When I remarked that the law seems draconian, he begged, in a reasonable tenor, to differ. “In many instances,” he said, “police bungle cases as evidence is not gathered, so there’s high acquittal rate, over 90 percent. You need time to build a case: there’s a money trail—what amounts, how many times cash is withdrawn and deposited—tracing car plates, identity cards, recording [witness] statements, and so on. Without this, don’t do it.” There is no doubt that the success of the operation is contingent on convictions as much as arrests—Yusuf, incidentally, has also proposed that courts run two shifts a day—but without transparency and accountability, the process could prove to be disastrous.

Yusuf says that he is championing the setting up of a Public Safety Board. “If somebody feels that if this person has been picked up who is innocent, he needs some place to go to. Where should he go? So, yes, the PM wants that to be done. That’s still in the works. The purpose of this board … is to make sure whatever the rangers and police want, they are getting, that also … are they getting proper intelligence sharing? Are they getting their works done? And what are the time frames? Talking to the businessmen, making sure [extortion] has gone down or not. You need to have some evaluation as well. [It’s] very, very doable.”

Sitting before him in the same place I had sat almost five years earlier, I took some comfort in his words even if gang wars continue to dog Lyari, “target killers” have assassinated a number of Shias in recent years, and the offices of the Express Media Group have been attacked by the Taliban. Yusuf’s plans and proposals are tangible, even if some of the problems the city—the country—face are ontological. I would have liked to chat at length about such matters, but Yusuf doesn’t have time. The first time we met, I spent three days with him. This time around, I spend perhaps half an hour. Before I leave, however, I manage to ask him what he thought could be done about the scourge of terrorism.

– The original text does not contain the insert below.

# Properties predicted by machine learning for possibly hypothetical materials (not calculations)

When Zr₃V₂₁S₃₂ (P1) is calculated with ML-r2SCAN+rVV10, the predicted band gap is 0.11 eV.

When Y₂PdZn₃ (Pm) is calculated with ML-DFT-r2SCAN, the predicted band gap is 0.00 eV.

When CaCo₂O₄ (I4₁/a) is calculated with ML-r2SCAN+U, the predicted band gap is 1.63 eV.

We ran ML-r2SCAN+rVV10 on Ga₂Hg₂PoTe₃Br₂ (P2/c) and found that its predicted band gap is 1.26 eV.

“You want to bring them on the negotiating table?” he said. “Believe me, the only way you can bring them on the negotiating table is by starting hanging them. The pressure has to come from their own to come on the table. No other way. No other way.”

When I mentioned that the Left had been up in arms about rescinding the moratorium on hangings imposed by the previous government, while the Taliban had declared hanging convicted terrorists would be tantamount to an act of war, Yusuf snapped, “What is it now? An act of friendship, now? Okay, [they’ve] killed 60,000 people in five years because it’s an act of friendship?” That was an exaggerated figure. “Otherwise would have killed 600,000? Hell with it! It’s war. It is war. See the Jamaat-e-Islami statement.” Jamaat president Munawar Hassan had just said, controversially, that even dogs killed in drone strikes were martyrs. “They’re trying to say a dog is more pious than your [army], you know? I mean it’s madness. Imran Khan is talking out of his hat … ‘Cargo band kar dain ge ... (Khan was talking of stopping NATO’s land supply routes into Afghanistan). “These are non-issues. Each one is trying to befriend the Taliban. Nobody is trying to befriend the citizens of this country. The problem is that—the sufferers of this country.”

There was not much more to say. I got up and thanked Yusuf for his time. He briskly shook my hand, and got back to work.